Teaching

I have seven years of experience teaching first-year and upper division writing courses focused on research practices, multimodal design, and disciplinary communication. My research and pedagogical experience have also equipped me to teach classes in technical and professional writing, science communication, Writing Across the Curriculum (WAC) and ethnographic methodologies. I link to sample teaching materials below.

First-Year Writing

Rhetoric 105: Writing and Research

Semesters: Fall 2018, Spring 2019

University of Illinois Urbana-Champaign

Rhetoric 105 is the largest first-year composition offering at the University of Illinois Urbana-Champaign, serving students across disciplines. There is a set curriculum with student learning outcomes centered around rhetorical analysis, research-based argument, and the writing process.
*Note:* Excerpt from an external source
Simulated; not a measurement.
{"formula": "MgV4O8", "space_group": "C2", "property": "surface energy and band edges", "of": {"face": "(0 0 1)", "termination": "V2O2, with O at 0.16 Å beneath it as cut"}, "method": {"name": "r²SCAN+U (U = 1 eV on V) on a slab, with HSE06 for the band edges that are marked so", "program": "dft", "known_error": "Magnets with a gap are untested, and on ten faces of other crystals ionisation energies were on average 0.8 eV too low in r²SCAN and 0.4 eV off in HSE06, and up to 1.7 and 1.1 too low. No slab in those tests had a U."}, "notes": ["The slab was started in the crystal's magnetic order, and no other was tried at the face.", "The band edges are the crystal's own, and leave out the face's states in the gap.", "The moments are sizes, for each element's outermost atoms, however deep those lie. Each is within a sphere whose radius is about 0.4 of its atom's shortest bond, so a change in that bond at the face changes the value by that alone.", "The cut breaks 11.8 V–O (2.03 Å) bonds per nm², for the two new faces together.", "The slab is bare and stoichiometric. A learned potential (PET-OMat) chose its cut and starting positions, from which r²SCAN+U relaxed it, with its middle held. A reconstruction may have been missed.", "The remaining notes are on the crystal's structure and ground state.", "The crystal's structure is within 0.1 Å of space group Imm2.", "In our tests on oxides, the gap in r²SCAN with a U missed measured ones by 0.5 eV on average, and was about as often too wide as too narrow.", "r²SCAN+U can choose the wrong magnetic order, or give one to a crystal that really has none.", "With a U, an order of the d orbitals can distort a crystal far more than it really does."], "caution": "Some of these results are doubtful; see the notes after them.", "structure": {"cell": {"a": 8.502, "b": 7.995, "c": 5.974, "beta": 134.23}, "sites": [["Mg", "2a", 0, 0, 0], ["V", "4c", 0.0001, 0.6096, 0.7513], ["V", "4c", 0.2424, 0.8826, 0.7447], ["O", "4c", 0.0023, 0.8635, 0.7278], ["O", "4c", 0.0034, 0.3893, 0.2258], ["O", "4c", 0.2076, 0.6189, 0.2069], ["O", "4c", 0.222, 0.631, 0.7202]], "relaxed_in": "r²SCAN+U (U = 1 eV on V)", "starting_structure": "a calculated one from the Materials Project", "slab": {"atoms": 78, "thickness_A": 25.7, "surface_cell": {"a": 5.84, "b": 5.84, "gamma": 86.5}}}, "values": {"surface_energy_J_per_m2": 0.79, "ionisation_energy_eV": 4.72, "electron_affinity_eV": 3.98, "ionisation_energy_hse06_eV": 5.21, "electron_affinity_hse06_eV": 3.24, "gap_at_face_eV": 0.51, "empty_surface_states_below_conduction_bottom_eV": 0.23, "tensile_surface_stress_averaged_over_directions_N_per_m": 0.4, "outer_atoms_move_out_from_slab_middle_A": {"V": -0.18, "O": -0.05}, "moment_within_spheres_of_topmost_atoms_μB": {"V": 0.88}, "their_moment_within_spheres_in_the_crystal_μB": {"V": {"least": 0.86, "greatest": 1.39}}}, "ground_state": {"method": "r²SCAN+U", "program": "dft", "energy_above_hull_meV_per_atom": 83, "magnetic_order": "antiferromagnetic"}, "notes_on_the_results": {"notes": ["In HSE06 the crystal and the slab may have their open shells in different states, so its band edges are less sure.", "In the slab's middle, the orbitals that have a U started from the crystal's own filling. Near its faces they went on from a thinner slab's, which had started from that too. The free atoms were slightly shaken. Some or all of the outer V ions ended in another filling than the crystal's. The outer ions' other fillings weren't searched, and one may lie lower.", "The remaining notes are on the crystal's structure and ground state.", "The crystal's relaxation began in space group Imm2 with 13 atoms in the primitive cell, and didn't keep that symmetry.", "Another structure of this formula, one from the Materials Project in space group C2/m, lies 16 meV per atom below the crystal."]}, "run_times": {"this_property": ["The learned potential PET-OMat, first guess at the structure, which DFT may not use (26 atoms): 16 s on 4 vCPUs (AMD EPYC).", "The learned potential PET-OMat, screening and relaxations of candidate slabs, 5 runs: from 92 s (at most 96 atoms, 1 face) to 8.4 min (at most 200 atoms, 7 faces) on 16 vCPUs, summing to 18 min.", "r²SCAN+U relaxation in a fixed cell, 7 runs (spin-polarised): from 2.1 min (26 atoms, 120 k-points, 7 steps) to 15 min (78 atoms, 12 k-points, cell with vacuum, 11 steps) on 16 vCPUs (AMD EPYC), summing to 43 min.", "r²SCAN+U single point, 10 runs (spin-polarised): from 19 s (26 atoms, 100 k-points) to 23 min (130 atoms, 15 k-points, cell with vacuum) on 16 vCPUs (AMD EPYC), summing to 47 min.", "r²SCAN+U single point with band energies, 2 runs (spin-polarised): 19 s (26 atoms, 75 k-points, bands at 1 k-point) and 4.6 min (78 atoms, 25 k-points, bands at 38 k-points, cell with vacuum) on 16 vCPUs (AMD EPYC).", "r²SCAN+U single point with band energies (26 atoms, 30 k-points, bands at 1 k-point, spin-polarised): 24 s on 4 vCPUs (AMD EPYC).", "HSE06 single point with band energies (26 atoms, 30 k-points, bands at 3 k-points, spin-polarised): 88 s on 16 vCPUs (AMD EPYC).", "HSE06 single point (52 atoms, 9 k-points, spin-polarised, cell with vacuum): 2.8 h on 16 vCPUs (AMD EPYC).", "Together these used 76 vCPU-hours.", "These runs were for 3 cuts of its faces together."]}}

I adapted the template materials, which include a requirement of 25 pages of revised writing building up to a final argumentative research paper, to my approach of exploring identity through research practices. My Rhetoric 105 course includes three main assignments that build on one another: an autoethnography where students research a culture or community they’re a part of, a media analysis where students draw on rhetorical skills to analyze how an aspect of their identity or culture is represented in the media, and a final multigenre project where students work across forms and modes to address an issue impacting their own communities.


Advanced Composition

Writing/Informatics 303: Writing Across Media

Semesters: Fall 2019, Spring 2020, Fall 2020

University of Illinois Urbana-Champaign

Writing Across Media fulfills the University of Illinois Urbana-Champaign’s advanced composition requirement, and is cross-listed in the Informatics department and the Center for Writing Studies. While instructors share course outcomes focused on developing multimodal design skills, understanding writing studies theories, supporting multimodal choices, and revision, the curriculum is flexible and responsive to instructors’ expertise. My WAM course drew on game studies, remediation theory, and social justice approaches. Using a portfolio self-assessment model, I centered exploration, play, and learning through failure across three main projects in which students developed ways to interact with their audiences, reimagine past writing projects through a multimodal approach, and create transmedia texts that operated together to work toward change in their communities.